Library of Birmingham

The largest public library in the United Kingdom was designed to reflect the industrial and artistic history of the city where it stands. 


In 2013 this remarkable building in Birmingham, England, replaced a Brutalist concrete structure, the Birmingham Central Library (built in 1974). The exterior layer of the facade is a lattice of black metal rings, said to represent the city’s many former gas holders, almost all of which have now been demolished (Birmingham was the site of the first-ever building to be illuminated by gas).

Underneath the lattice of black rings is a further lattice of silver which has gold, silver, and black decorative panels underneath. This ornamentation is said to represent the finely pierced work that used to be produced in Birmingham’s famous jewelry quarter.  The building was designed by a Dutch firm of architects called Mechanoo.

The building’s interior is as remarkable as its exterior. The escalator system and the elevators are a work of art in their own right and the collections include materials that would grace the library of any capital city.
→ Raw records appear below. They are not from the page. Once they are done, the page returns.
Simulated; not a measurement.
{"formula": "Pt2Te", "space_group": "C2/m", "property": "orbital make-up of the electronic states", "method": {"name": "r²SCAN, with Löwdin's projections of the states", "program": "our DFT code", "known_error": "In our tests on 61 crystals, our DFT code and VASP agreed within 0.05 eV on a centre and 1 point on a share nine times in ten, but another choice of orbitals often changes a share by 10 to 60% of itself, and typically moves a centre by 0.1 eV, or by 0.3 for an early metal's d and 0.7 for a metal's p."}, "notes": ["Our DFT code projects the states on free atoms' orbitals, made orthogonal by Löwdin's method, and our own script averages over energy, so counts and shares are approximate.", "A shell's centre is the mean energy of the middle 80% of its filled states, over all its element's atoms, and its marks are the means around their 10% and 90% points. Its count includes its share of the bonds, so a formally empty shell has one too.", "Energies are from the Fermi level, and states are counted down to −12 eV, or −17 for Te 5s and Te 5p. A shell may have gaps between its marks, so its centre is a mean and needn't be a level. Weight in a distant band can pull a mark far out, and the centre too.", "Densities of states are of both spins, and are converged to about 5%, except beside narrow peaks and in dips. Those at the Fermi level are averaged over about 0.1 eV, so beside a steep edge they take in its tail.", "The rest of the states lies in shells that aren't named, such as most elements' outer s, or in no orbital, as between the atoms. Most metals' empty p shells aren't projected on, so their neighbours' counts and shares take in part of that weight.", "These states are calculated without spin–orbit coupling, which would split Pt 5d and Te 5p."], "structure": {"cell": {"a": 11.647, "b": 3.826, "c": 5.274, "beta": 99.16}, "sites": [["Pt", "4i", 0.0176, 0, 0.2576], ["Pt", "4i", 0.3181, 0, 0.672], ["Te", "4i", 0.3636, 0, 0.1945]], "relaxed_in": "r²SCAN", "starting_structure": "a calculated one from the Alexandria database"}, "values": {"filled_shells": {"Pt 5d": {"electrons_per_atom": 9.0, "centre_eV": -3.2, "lower_mark_eV": -5.5, "upper_mark_eV": -1.3}, "Te 5s": {"electrons_per_atom": 1.8, "centre_eV": -12.33, "lower_mark_eV": -13.5, "upper_mark_eV": -5.2}, "Te 5p": {"electrons_per_atom": 3.9, "centre_eV": -4.69, "lower_mark_eV": -7.1, "upper_mark_eV": -1.1}}, "states_at_the_fermi_level_per_eV_per_atom": 0.43, "mean_states_per_eV_per_atom_in_ranges_from_the_fermi_level": {"−1.5 to 0 eV": 0.75, "−0.3 to 0 eV": 0.46, "0 to 0.3 eV": 0.39, "0 to 1.5 eV": 0.37}, "shares_at_the_fermi_level_percent": {"Pt 5d": 50, "Te 5p": 28, "Te 5s": 5, "the rest": 17}, "states_at_the_fermi_level_per_eV_per_atom_of_its_element": {"Pt 5d": 0.32, "Te 5s": 0.06, "Te 5p": 0.37}}, "ground_state": {"method": "r²SCAN", "program": "our DFT code", "energy_above_hull_meV_per_atom": 75, "magnetic_order": "none"}, "notes_on_the_results": {"notes": ["Within 1.5 eV of the Fermi level the density of states, per eV and atom and averaged over about 0.1 eV, is highest (1.60) at −1.40 eV. Within 1.5 eV of the Fermi level it is lowest (0.32) at +0.40 eV."]}, "run_times": {"this_property": ["Our DFT code, r²SCAN single point with density of states (6 atoms, 700 k-points, 4,212-point k-mesh for the density of states): 38 s on 16 vCPUs (AMD EPYC)."]}}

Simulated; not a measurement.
{"formula": "PbCdIn2Cl6", "space_group": "P4mm", "property": "refractive index and optical absorption", "method": {"name": "r²SCAN+rVV10 by independent particles, moved to HSE06's gap, without excitons, local fields, phonons or spin–orbit coupling", "program": "dft", "known_error": "In our tests on 54 crystals with direct gaps over 1.2 eV, it missed the refractive index measured below the gap by 3% on average, while Abbe numbers were about a quarter too high, and absorption near the edge was often only half the measured."}, "notes": ["If p, d or f levels of Pb form a band edge, spin–orbit coupling mixes them, which can brighten a weak or forbidden transition, though not one that parity forbids, and can shrink the spread between polarisations.", "The onsets share the error of HSE06's gap. In our tests on ten halides of Tl or Pb, HSE06 without spin–orbit coupling missed the measured gap by 0.3 eV on average, either way.", "In our tests on five halides of Tl or Pb, HSE06's gap with the coupling was 0.4 to 1.0 eV narrower than the measured one.", "The remaining notes are on the crystal's structure and ground state.", "Without spin–orbit coupling, the gap in r²SCAN+rVV10 of a halide of Tl or Pb is typically about 10% too narrow.", "With spin–orbit coupling a gap in r²SCAN+rVV10 is usually too narrow, so it needn't be nearer the real one than the gap without."], "caution": "Some of these results are doubtful; see the notes after them.", "values": {"refractive_index_at_long_wavelengths": 1.99, "electronic_permittivity": 3.96, "refractive_index_at_589_nm": 2.07, "refractive_index_at_589_nm_by_polarisation": {"across c": 2.06, "along c": 2.08}, "birefringence_at_long_wavelengths": 0.01, "birefringence_at_589_nm": 0.02, "abbe_number": 18, "onset_of_direct_absorption_at_1_per_μm_eV": 4.17, "onset_above_band_gap_eV": 0.49, "onset_of_direct_absorption_at_10_per_μm_eV": 4.36, "direct_absorption_at_589_nm_per_μm": 0, "efficiency_of_an_ideal_solar_cell_0.5_μm_thick_by_direct_absorption_percent": 0.0}, "structure": {"cell": {"a": 7.413, "c": 5.686}, "sites": [["Pb", "1a", 0, 0, 0], ["Cd", "1b", 0.5, 0.5, 0.005], ["In", "2c", 0.5, 0, 0.5717], ["Cl", "1a", 0, 0, 0.4882], ["Cl", "1b", 0.5, 0.5, 0.4371], ["Cl", "4d", 0.2623, 0.2623, 0.8876]], "relaxed_in": "r²SCAN+rVV10", "starting_structure": "a calculated one from the Alexandria database"}, "ground_state": {"method": "r²SCAN+rVV10", "program": "dft", "energy_above_hull_meV_per_atom": 93, "magnetic_order": "none"}, "notes_on_the_results": {"notes": ["Every transition is moved up by 0.60 eV, which makes the least direct gap 4.04 eV, as in HSE06. The band gap in HSE06 is 3.68 eV, and without phonons nothing is absorbed between the two.", "The transition across r²SCAN+rVV10's least direct gap, at Z, is weak: its Kane energy 2|p|²/m is 0.40 eV, as a mean over polarisations (0.00 across c and 1.2 along c). The first transition at that point whose mean Kane energy is 1 eV or more lies 0.45 eV higher.", "Some polarisation reaches 1 per μm at 4.08 eV, and at 4.22 eV all of them do, a spread of 0.14 eV. By axis, it is first reached at 4.22 eV across c and 4.08 eV along c.", "Up to 11 eV, the mean ε₂, smoothed by 0.1 eV, has a peak of 8.2 at 6.0 eV.", "Spin–orbit coupling, which is left out, narrows the least direct gap by 0.55 eV, and may move the onsets by as much. A solar cell's efficiency could be far from this one."]}, "run_times": {"this_property": ["HSE06 single point (10 atoms, 16 k-points): 16 s on 16 vCPUs (Intel Xeon).", "r²SCAN+rVV10 single point with independent-particle optics (10 atoms, 48 k-points, 12-point k-mesh for the optics, 106 bands, k·p interpolation between the k-points): 57 s on 4 vCPUs (Intel Xeon).", "r²SCAN+rVV10 single point with independent-particle optics (10 atoms, 48 k-points, 1 k-point for the optics, 23 empty bands): 45 s on 4 vCPUs (Intel Xeon).", "Together these used 11 vCPU-minutes."]}}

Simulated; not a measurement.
{"formula": "Rb2Zn3GeP4", "space_group": "C222", "property": "spin–orbit splittings at the band edges", "method": {"name": "r²SCAN with spin–orbit coupling", "program": "dft", "known_error": "In our tests on 11 semiconductors with no atom heavier than tellurium, r²SCAN's split-off energies were typically 5% under the measured ones (in Carrier and Wei, arXiv:cond-mat/0403409), while its gaps are usually too narrow, and its spin splittings have had only one test against measurement (Sakano et al., arXiv:1205.3005)."}, "notes": ["The bands, and so the gap, were made self-consistent with spin–orbit coupling, with no atom moved."], "caution": "The crystal's structure or ground state is in some doubt; see the notes after the results.", "values": {"r²SCAN_gap_without_the_coupling_eV": 0.31, "r²SCAN_gap_with_the_coupling_eV": 0.3, "valence_top_at": "Γ", "conduction_bottom_at": "Γ", "valence_spin_splitting_meV": 0, "valence_spin_splitting_coefficient_α_eV_Å": "under 0.05", "conduction_spin_splitting_meV": 0, "conduction_spin_splitting_coefficient_α_eV_Å": "under 0.05"}, "structure": {"cell": {"a": 5.648, "b": 14.449, "c": 5.642}, "sites": [["Rb", "4k", 0.25, 0.25, 0.2477], ["Zn", "2a", 0, 0, 0], ["Zn", "2b", 0, 0.5, 0], ["Zn", "2c", 0.5, 0, 0.5], ["Ge", "2d", 0, 0, 0.5], ["P", "8l", 0.2396, 0.0985, 0.7395]], "relaxed_in": "r²SCAN", "starting_structure": "a calculated one, made by putting other elements into a structure from the Materials Project or the Crystallography Open Database and relaxing it with the learned potential PET-OMat"}, "ground_state": {"method": "r²SCAN", "program": "dft", "energy_above_hull_meV_per_atom": 40, "magnetic_order": "none"}, "notes_on_the_results": {"notes": ["Without the coupling, the valence edge at Γ has three levels within 296 meV. With it, the second pair of levels there lies 36 meV lower than the first, and the third 309 meV lower. The closest fit to one threefold level has a split-off energy of 51 meV. That doesn't count as a value, since unrelated levels can fit an energy so far under their spread by chance.", "Without the coupling, the conduction edge isn't a threefold level that lies clear of the other bands, so it gets no split-off energy.", "Spins at the valence edge: the band's two branches lie within 1 meV of each other. Near Γ they have no splitting that is linear in k, or one with a coefficient under 0.05 eV Å. The fit gives about 0.030, which is too small to be resolved here.", "Spins at the conduction edge: the band's two branches lie within 1 meV of each other. Near Γ they have no splitting that is linear in k, or one with a coefficient under 0.05 eV Å. The fit gives about 0.019, which is too small to be resolved here.", "The remaining notes are on the crystal's structure and ground state.", "In r²SCAN, a gap as narrow as this crystal's is often half the real one, or less."]}, "run_times": {"this_property": ["r²SCAN+SOC single point with band energies (10 atoms, 64 k-points, with a search for the band edges over many further k-points): 48 s on 16 vCPUs (Intel Xeon)."]}}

This includes a copy (one of only three remaining) of the first ever book in English (by Caxton in 1471) and a first folio of the complete works of Shakespeare.
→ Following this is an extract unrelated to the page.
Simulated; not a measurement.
{"formula": "Mn2TaAl", "space_group": "P4/mmm", "property": "electric field gradients and quadrupole couplings", "method": {"name": "r²SCAN", "program": "dft", "known_error": "In our tests on 74 crystals, none a known magnet or with a U, 83 quadrupole couplings lay typically 10% from the measured ones, but small ones can be far off, and in four salts with nearly degenerate d orbitals Fe's Mössbauer splittings were mostly 1.6 to 3 times too large."}, "notes": ["The gradients are for atoms at rest. Vzz is the tensor's principal value of largest size. A coupling is the size of eQVzz/h, for the isotope's tabulated quadrupole moment Q (Stone, IAEA, INDC(NDS)-0833, 2021).", "Spin–orbit coupling is left out, which can move the gradients at and beside Ta. In our tests it moved some heavy elements' by next to nothing, and Bi's in Bi₂Se₃ by over half.", "The gradients are those of the magnetic state, whose order, uneven filling of the orbitals or slight distortion can give a site a gradient or an asymmetry that the structure's symmetry forbids. Where it makes a site's atoms differ, the largest is given. An NQR line leaves out the hyperfine field of that order, which would split it.", "The remaining notes are on the crystal's structure and ground state.", "The magnetic orders were compared without spin–orbit coupling, which is strong on Ta, and can change which is lowest.", "r²SCAN can give a metal moments that are too large, or that the real one lacks, and can choose the wrong order."], "caution": "Some of these results are doubtful; see the notes after them.", "structure": {"cell": {"a": 4.279, "c": 3.165}, "sites": [["Mn", "2e", 0, 0.5, 0.5], ["Ta", "1a", 0, 0, 0], ["Al", "1c", 0.5, 0.5, 0]], "relaxed_in": "r²SCAN", "starting_structure": "a calculated one from the Open Quantum Materials Database"}, "values": {"sites": {"Mn": {"Vzz_1e21_V_per_m2": -3.35, "asymmetry": 0.78, "isotope": "55Mn", "quadrupole_coupling_size_MHz": 26.7, "highest_NQR_line_MHz": 7.32}, "Ta": {"Vzz_1e21_V_per_m2": -7.92, "asymmetry": 0.0, "isotope": "181Ta", "quadrupole_coupling_size_MHz": 607, "highest_NQR_line_MHz": 130}, "Al": {"Vzz_1e21_V_per_m2": 1.55, "asymmetry": 0.0, "Vzz_axis": "along c", "isotope": "27Al", "quadrupole_coupling_size_MHz": 5.51, "highest_NQR_line_MHz": 1.65}}}, "ground_state": {"method": "r²SCAN", "program": "dft", "energy_above_hull_meV_per_atom": 60, "magnetic_order": "ferrimagnetic"}, "notes_on_the_results": {"notes": ["By Löwdin's projections, Al's p orbital along the axis of Vzz holds 0.81 electrons, and the two across it 0.97 each on average. These counts move charge from anions to cations, so they compare only between sites with like neighbours, and to about 0.03 electron. In our tests an imbalance of under 0.2 electron followed the gradient poorly.", "At Mn and Ta, a coarser mesh of k-points may change the gradient by up to a quarter, or by 0.04 × 10²¹ V/m² where it is small.", "The remaining notes are on the crystal's structure and ground state.", "Another structure of this formula, one from the Materials Project in space group Fm-3m, lies 35 meV per atom below the crystal."]}, "run_times": {"this_property": ["r²SCAN single point with electric field gradients, 2 runs (4 atoms, spin-polarised): 21 s (6,664 k-points) and 33 s (16,900 k-points) on 16 vCPUs (AMD EPYC).", "r²SCAN single point (4 atoms, 3,630 k-points, spin-polarised): 77 s on 4 vCPUs (Intel Xeon).", "Together these used 20 vCPU-minutes."]}}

The building is also environmentally sound. It uses cold water from the underlying aquifer to cool the air conditioning system, with the heated water being pumped back underground via a different borehole. This significantly reduces the energy footprint of the building. 

At 31,000 square meters, it is the largest regional library in Europe and the largest public library in the U.K. It is said to have cost  just over £188 million to build,

Know Before You Go

In September 2023 Birmingham City Council declared itself unable to meet its financial commitments and thus, essentially, bankrupt. It has been taken into special measures by the U.K. government and the life of the library as a public building is under threat. There have been calls to sell the library, largely from the right-wing press, to reduce the city's debt.

Anyone interested in seeing the interior would be advised to visit while they can, just in case.